House debates
Monday, 10 February 2025
Bills
Interactive Gambling Amendment (Know Your Losses Activity Statement) Bill 2025; Second Reading
10:41 am
Rebekha Sharkie (Mayo, Centre Alliance) Share this | Hansard source
I move:
That this bill be now read a second time.
This is a very exciting private member's bill, and it's going to use technology that exists and the knowledge that gambling apps already have. It would require them to display real-time, user-friendly information, right at the top of the screen of every page on an app, about a customer's net losses and wins.
This could be by displaying a banner at the top of all screens while wagering, showing in red or green the net position of wins and losses since the commencement of this bill, and over the current month and calendar year. This would really show those who are using these apps exactly how much they've lost.
Offences and penalties would be created for online gambling operators who allow customers to gamble without having this information prominently displayed at all times.
It has a six-month lead time to ensure that there's a smooth transition, and an exception to the offence is created for operators who can show they have exercised due diligence to avoid breaching this restriction.
Last year I reached out to Jake Minear. He has been working in technology with mobile phones for 30 years. He proposed this in his submission to the parliamentary inquiry into online gambling and its impacts on those experiencing gambling harm that was chaired by the late Peta Murphy MP.
This suggestion aligned well with my private members' bill to ban use of credit for online gambling—and that's been implemented by the government—and to require customers to acknowledge their net win/loss position each time they log on to a gambling website or app, just so that they can pause and think about the losses.
Mr Minear was certain this data, already required to be provided by gambling operators to their customers, could be displayed in a more accessible way, to help gambling consumers make informed choices, and that's what this is about.
With so many gambling apps and websites, and wall-to-wall gambling ads, it has never been easier to gamble away the roof over your head while you're still under your roof.
The online gambling harm report acknowledged:
Australians outspend the citizens of every other country on online gambling. This is wreaking havoc on our communities.
Key recommendations which remain largely unactioned in almost 20 months since its release include:
At that time, we knew that Australians lost over $25 billion in gambling in the 2018-19 year, but since then gambling losses have spiralled to $32 billion in the 2022-23 financial year and online gambling is now the fastest-growing form of gambling in Australia, and yet we are still not addressing advertising. We're still not addressing this harm.
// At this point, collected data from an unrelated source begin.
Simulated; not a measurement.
{"formula": "Ca2Ti2O5Se2", "space_group": "C2/m", "property": "band gap under pressure", "method": {"name": "r²SCAN, from cells of slightly less and more volume with the shape and atoms relaxed, at 0 K", "program": "dft", "known_error": "In our tests of r²SCAN on nine mostly stiff crystals without moments, the gap's dE/d ln V was on average 1.0 eV from the measured one and its dE/dP 7 meV per GPa, though a soft crystal's error per GPa can be many times that."}, "caution": "The crystal's structure or ground state is in some doubt; see the notes after the results.", "values": {"gap_slope_with_pressure_meV_per_GPa": 114, "gap_slope_with_log_volume_eV": -9.44, "least_direct_gap_slope_with_log_volume_eV": -10.1, "hydrostatic_bulk_modulus_GPa": 82.7}, "structure": {"cell": {"a": 5.333, "b": 5.327, "c": 12.468, "beta": 92.86}, "sites": [["Ca", "4i", 0.455, 0, 0.6976], ["Ti", "4i", 0.0169, 0, 0.1439], ["O", "2a", 0, 0, 0], ["O", "8j", 0.2283, 0.2518, 0.8133], ["Se", "4i", 0.0652, 0, 0.4119]], "relaxed_in": "r²SCAN", "starting_structure": "a calculated one from the Alexandria database"}, "ground_state": {"method": "r²SCAN", "program": "dft", "energy_above_hull_meV_per_atom": 102, "band_gap_eV": 0.35, "magnetic_order": "none"}, "notes_on_the_results": {"notes": ["With 1% less and more volume (steps of 0.01 in ln V), and the shape and atoms relaxed, the pressure changes by +0.84 and −0.81 GPa, which is a bulk modulus of 82.7 GPa. Each 1% of volume changes a by 0.19%, b by 0.19% and c by 0.59%, and the angles too.", "The r²SCAN gap changes by +96 meV when squeezed and by −93 meV when stretched, so dE/d ln V is −9.44 eV and dE/dP is 114.2 meV per GPa.", "The least direct gap changes by +104 meV when squeezed and by −99 meV when stretched, so its dE/d ln V is −10.12 eV and its dE/dP is 122.4 meV per GPa.", "The remaining notes are on the crystal's structure and ground state.", "In r²SCAN, a gap as narrow as this crystal's is often half the real one, or less."]}, "run_times": {"this_property": ["r²SCAN relaxation in a fixed cell, 9 runs (11 atoms, 256 k-points): from 11 s (2 steps) to 30 s (6 steps) on 16 vCPUs (AMD EPYC), summing to 2.5 min.", "r²SCAN single point with band energies, 3 runs (11 atoms, 128 k-points, bands at 47 k-points): 10 to 20 s each on 4 vCPUs (AMD EPYC), summing to 48 s.", "Together these used 44 vCPU-minutes."]}}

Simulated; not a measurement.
{"formula": "LaMgCo", "space_group": "Cmcm", "property": "magnetic ground state among collinear orders", "method": {"name": "r²SCAN", "program": "dft", "known_error": "On metals of V to Ni other than oxides and halides in our tests, it told rightly whether a magnet has a net moment or is an antiferromagnet in 82 of 96, made strong magnets' net moments 14% too large on average, and gave moments to 13 of 22 that have no magnetic order. Its competing phases and elements may have used any of our builds. Put on one zero, their energies agreed within 0.13 meV per atom in nine of ten, but about one magnetic run in fifty ended in another state."}, "notes": ["The moments are spins alone, and a site's is that within a sphere whose radius is about 0.4 of its atom's shortest bond.", "r²SCAN puts the magnetic metals Cr, Fe and Co too low in energy beside many of their compounds, so one that has been made can seem unstable, most of all where that element is among its competing phases.", "Plain r²SCAN's moments in the antiferromagnetic metals that we tested were about right where the measured ones are large, but 1 to 2 μB too high where those are about 2 μB or less. Plain r²SCAN also gives moments, small or large, to many metals that have no magnetic order."], "caution": "Some of these results are doubtful; see the notes after them.", "values": {"magnetic_order": "antiferromagnetic", "kind_of_order_is_decided_in_this_method": true, "net_moment_μB_per_formula_unit": 0.0, "site_moments_μB": {"Mg": [0.04, -0.04], "Co": [1.57, -1.57]}, "list_of_orders": [{"order": "the ground state's order (spins opposed in none of the Co–Co pairs at 2.26 Å, all at 4.19 Å and half at 8.31 Å)", "energy_meV_per_magnetic_atom": -35}, {"order": "spins opposed in none of the Co–Co pairs at 2.26 Å, none at 4.19 Å and all at 8.31 Å", "energy_meV_per_magnetic_atom": -6.9}, {"order": "parallel spins", "energy_meV_per_magnetic_atom": 0}, {"order": "spins opposed in half of the Co–Co pairs at 2.26 Å, none at 4.19 Å and half at 8.31 Å (1.2 μB on Co)", "energy_meV_per_magnetic_atom": 134}, {"order": "spins opposed in all of the Co–Co pairs at 2.26 Å, none at 4.19 Å and all at 8.31 Å (0.7 μB on Co)", "energy_meV_per_magnetic_atom": 201}]}, "structure": {"cell": {"a": 4.186, "b": 17.817, "c": 3.924}, "sites": [["La", "4c", 0, 0.0928, 0.25], ["Mg", "4c", 0, 0.2942, 0.25], ["Co", "4c", 0, 0.4686, 0.25]], "relaxed_in": "r²SCAN", "starting_structure": "a calculated one from the Alexandria database"}, "ground_state": {"method": "r²SCAN", "program": "dft", "energy_above_hull_meV_per_atom": 77}, "notes_on_the_results": {"notes": ["By their coarse meshes of k-points, the list's energies can be several meV off.", "Spins are parallel out to 3.92 Å, and opposed in all of the Co–Co pairs at 4.19 Å and in all at 4.76 Å. The spins form alternating (110) layers, 4.1 Å apart.", "This is the lowest state found from nine collinear starts. The list's distances and energies, per Co, are from rougher runs with fewer k-points, on the structure relaxed from parallel spins. With the two compared states relaxed and with the full k-points, this state lies 37 meV per Co below parallel spins. The list leaves out further states, from +154 up."]}}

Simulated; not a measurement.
{"formula": "Sr3ThS7", "space_group": "Imm2", "property": "Bader charges", "method": {"name": "r²SCAN+rVV10, with Bader's analysis of the density", "program": "our DFT code", "known_error": "In our tests on over 100 crystals, our DFT code's and VASP's mean charges of an element differed by 0.01 e in the median, and by about 0.3 e at most, in perchlorates, where our DFT code's match a calculation with all the electrons."}, "notes": ["Sites are numbered by element in the order of the structure's list, and are given only where an element's atoms differ by 0.05 e or more.", "A Bader charge is not an oxidation state: in a salt it's usually smaller, and in an alloy it also counts how the atoms share the space.", "Our own script averages the atoms' charges, and gives any maximum of the density on a bond between two like atoms of a non-metal or metalloid to those atoms.", "The values leave out spin–orbit coupling.", "The remaining notes are on the crystal's structure and ground state.", "The gap in r²SCAN+rVV10 is typically 20 to 30% too narrow, by our tests."], "structure": {"cell": {"a": 5.477, "b": 11.603, "c": 8.853}, "sites": [["Sr", "2a", 0, 0, 0], ["Sr", "4d", 0, 0.2625, 0.2959], ["Th", "2b", 0, 0.5, 0.9072], ["S", "2a", 0, 0, 0.3404], ["S", "4c", 0.3083, 0, 0.7114], ["S", "4d", 0, 0.2616, 0.9508], ["S", "4d", 0, 0.4097, 0.6006]], "relaxed_in": "r²SCAN+rVV10", "starting_structure": "a calculated one, made by putting other elements into a structure from the Materials Project or the Crystallography Open Database and relaxing it with the learned potential PET-OMat"}, "values": {"mean_charges_e": {"Sr": 1.54, "Th": 2.35, "S": -1.0}, "charges_of_unlike_sites_e": {"S1": -1.35, "S2": -0.71, "S3": -1.39, "S4": -0.72}, "mean_basin_volumes_Å3": {"Sr": 18.9, "Th": 19.6, "S": 29.2}}, "ground_state": {"method": "r²SCAN+rVV10", "program": "our DFT code", "energy_above_hull_meV_per_atom": 13, "magnetic_order": "none"}, "run_times": {"this_property": ["Our DFT code, r²SCAN+rVV10 single point with Bader charges (11 atoms, 192 k-points): 40 s on 4 vCPUs (Intel Xeon)."]}}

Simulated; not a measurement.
{"formula": "La2RhIr3Sn4", "space_group": "P-4m2", "property": "Mössbauer parameters", "of": {"nucleus": "119Sn"}, "method": {"name": "r²SCAN", "program": "dft", "known_error": "In our tests its isomer shifts missed 27 measured ones by 0.12 mm/s on average, and its splittings were typically a quarter off, and too large for tin(II)."}, "notes": ["The parameters are for atoms at rest. Velocities are for the γ ray of 23.87 keV. The splitting has the sign of eQVzz, for the excited level's tabulated quadrupole moment Q of −132 mb (Stone, IAEA, INDC(NDS)-0833, 2021). A site's number counts its element's sites in the structure's order.", "The isomer shift is against CaSnO₃ or SnO₂, from the density at the nucleus by a straight line that is fitted to the measured shifts of 27 sites. How well it ranks similar crystals hasn't been tested.", "Spin–orbit coupling is left out, which can move the gradients at and beside Ir and Sn. In our tests it moved some heavy elements' by next to nothing, and Bi's in Bi₂Se₃ by over half."], "structure": {"cell": {"a": 4.497, "c": 10.844}, "sites": [["La", "2g", 0, 0.5, 0.2507], ["Rh", "1a", 0, 0, 0], ["Ir", "1b", 0.5, 0.5, 0], ["Ir", "2g", 0, 0.5, 0.6328], ["Sn", "1c", 0.5, 0.5, 0.5], ["Sn", "1d", 0, 0, 0.5], ["Sn", "2g", 0, 0.5, 0.8723]], "relaxed_in": "r²SCAN", "starting_structure": "a calculated one from the Alexandria database"}, "values": {"sites": {"Sn1": {"isomer_shift_mm_per_s": 1.55, "quadrupole_splitting_mm_per_s": 0.64, "Vzz_1e21_V_per_m2": -7.68, "asymmetry": 0, "Vzz_axis": "along c"}, "Sn2": {"isomer_shift_mm_per_s": 1.55, "quadrupole_splitting_mm_per_s": 0.64, "Vzz_1e21_V_per_m2": -7.67, "asymmetry": 0, "Vzz_axis": "along c"}, "Sn3": {"isomer_shift_mm_per_s": 1.56, "quadrupole_splitting_mm_per_s": 0.68, "Vzz_1e21_V_per_m2": -7.89, "asymmetry": 0.45, "Vzz_axis": "along c (towards a neighbouring Ir)"}}, "mean_isomer_shift_mm_per_s": 1.56}, "ground_state": {"method": "r²SCAN", "program": "dft", "energy_above_hull_meV_per_atom": 0, "magnetic_order": "none"}, "notes_on_the_results": {"notes": ["By Löwdin's projections, Sn1's valence shell holds 1.33 s and 2.73 p electrons, of which the p orbital along the axis of Vzz holds 1.00 electrons, and the two across it 0.87 each on average; Sn2's valence shell holds 1.33 s and 2.73 p electrons, of which the p orbital along the axis of Vzz holds 1.00 electrons, and the two across it 0.87 each on average; Sn3's valence shell holds 1.35 s and 2.83 p electrons, of which the p orbital along the axis of Vzz holds 0.98 electrons, and the two across it 0.93 each on average. These counts move charge from anions to cations, so they compare only between sites with like neighbours, and to about 0.03 electron. In our tests an imbalance of under 0.2 electron followed the gradient poorly. In a few test crystals an s electron was worth about +3.6 mm/s of shift, and a p electron −0.4."]}, "run_times": {"this_property": ["r²SCAN single point with electric field gradients (10 atoms, 1,800 k-points): 31 s on 16 vCPUs (AMD EPYC).", "r²SCAN single point with electric field gradients (10 atoms, 784 k-points): 54 s on 4 vCPUs (AMD EPYC).", "r²SCAN single point (10 atoms, 384 k-points): 38 s on 4 vCPUs (AMD EPYC).", "Together these used 14 vCPU-minutes."]}}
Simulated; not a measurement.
{"formula": "Tl5PaSe5", "space_group": "C2/m", "property": "Bader charges", "method": {"name": "r²SCAN+rVV10, with Bader's analysis of the density", "program": "our DFT code", "known_error": "In our tests on over 100 crystals, our DFT code's and VASP's mean charges of an element differed by 0.01 e in the median, and by about 0.3 e at most, in perchlorates, where our DFT code's match a calculation with all the electrons."}, "notes": ["Sites are numbered by element in the order of the structure's list, and are given only where an element's atoms differ by 0.05 e or more.", "A Bader charge is not an oxidation state: in a salt it's usually smaller, and in an alloy it also counts how the atoms share the space.", "Our own script averages the atoms' charges, and gives any maximum of the density on a bond between two like atoms of a non-metal or metalloid to those atoms.", "The values leave out spin–orbit coupling.", "The remaining notes are on the crystal's structure and ground state.", "Few compounds of Pa have been made, so a missing competing phase is likelier than usual.", "Without spin–orbit coupling, a narrow gap in r²SCAN+rVV10 of a compound of Sb, Te, Hg or Tl can be too wide as well as too narrow.", "With spin–orbit coupling a gap in r²SCAN+rVV10 is usually too narrow, so it needn't be nearer the real one than the gap without."], "structure": {"cell": {"a": 14, "b": 6, "c": 9.122, "beta": 113.51}, "sites": [["Tl", "2a", 0, 0, 0], ["Tl", "4i", 0.2976, 0, 0.1908], ["Tl", "4i", 0.3548, 0, 0.7101], ["Pa", "2c", 0, 0, 0.5], ["Se", "2d", 0, 0.5, 0.5], ["Se", "4i", 0.1415, 0, 0.8059], ["Se", "4i", 0.1596, 0, 0.3975]], "relaxed_in": "r²SCAN+rVV10", "starting_structure": "a calculated one from the Open Quantum Materials Database"}, "values": {"mean_charges_e": {"Tl": 0.52, "Pa": 2.13, "Se": -0.94}, "charges_of_unlike_sites_e": {"Tl1": 0.55, "Tl2": 0.52, "Tl3": 0.5, "Se1": -1.02, "Se2": -0.93, "Se3": -0.92}, "mean_basin_volumes_Å3": {"Tl": 33.7, "Pa": 20.7, "Se": 32.4}}, "ground_state": {"method": "r²SCAN+rVV10", "program": "our DFT code", "energy_above_hull_meV_per_atom": 33, "magnetic_order": "none"}, "run_times": {"this_property": ["Our DFT code, r²SCAN+rVV10 single point with Bader charges (11 atoms, 108 k-points): 18 s on 16 vCPUs (Intel Xeon)."]}}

Research conducted in the 12 months to March 2024 by Roy Morgan shows:
The National Consumer Protection Framework for Online Wagering was agreed by the former federal government and states and territories on 26 November 2018 and was updated on 3 May 2022. Since 2022, under this agreement, online gambling operators have been required to share information about net wins and losses to their customers. In reality, this is often just a monthly email and it ends up going into a person's junk folder and the customer has to go and look up the data. They have to actively go looking for that information. What this bill would do if passed is require every app to show in real time exactly what the losses are with a very simple banner at the top of the screen. Technology can do it. It's the will of this place that must change to make it happen.
With Australians losing $32 billion every year in gambling, we must do something. We are doing so very little, and the ones who are affected most are young people, particularly young men. I must say that not only do I call on all members, particularly government members, to support this private member's bill to make this happen. This is only about providing information and transparency. I would also just like to say that I think it's egregious that it was reported that the Prime Minister met to discuss the ban on gambling ads late last year with Network 10, the Seven Network, the Nine Network, the AFL and the NRL chairman and CEO. What I don't know and what hasn't been reported is whether the Prime Minister also met with the families who are experiencing gambling harm, the parents of the children who have committed suicide because of gambling. They are young adults, often men. I don't know whether the Prime Minister has met with Tim Costello or the Alliance for Gambling Reform, Financial Counselling Australia, Relationships Australia or gambling harm experts with lived experience.
Are we not going to do anything in this place in this term to address gambling advertising or do anything meaningful on the late Peta Murphy's work? She gave 20 months of her life to that report, and for what? We have done nothing in this place. The least we could do is require these gambling apps to have at the very front of every page how much a person is losing. Hopefully before many young men take their lives or families break down they can see that they need to change and access help. I would like to cede the rest of my time to the honourable member for Clark, who is seconding this bill.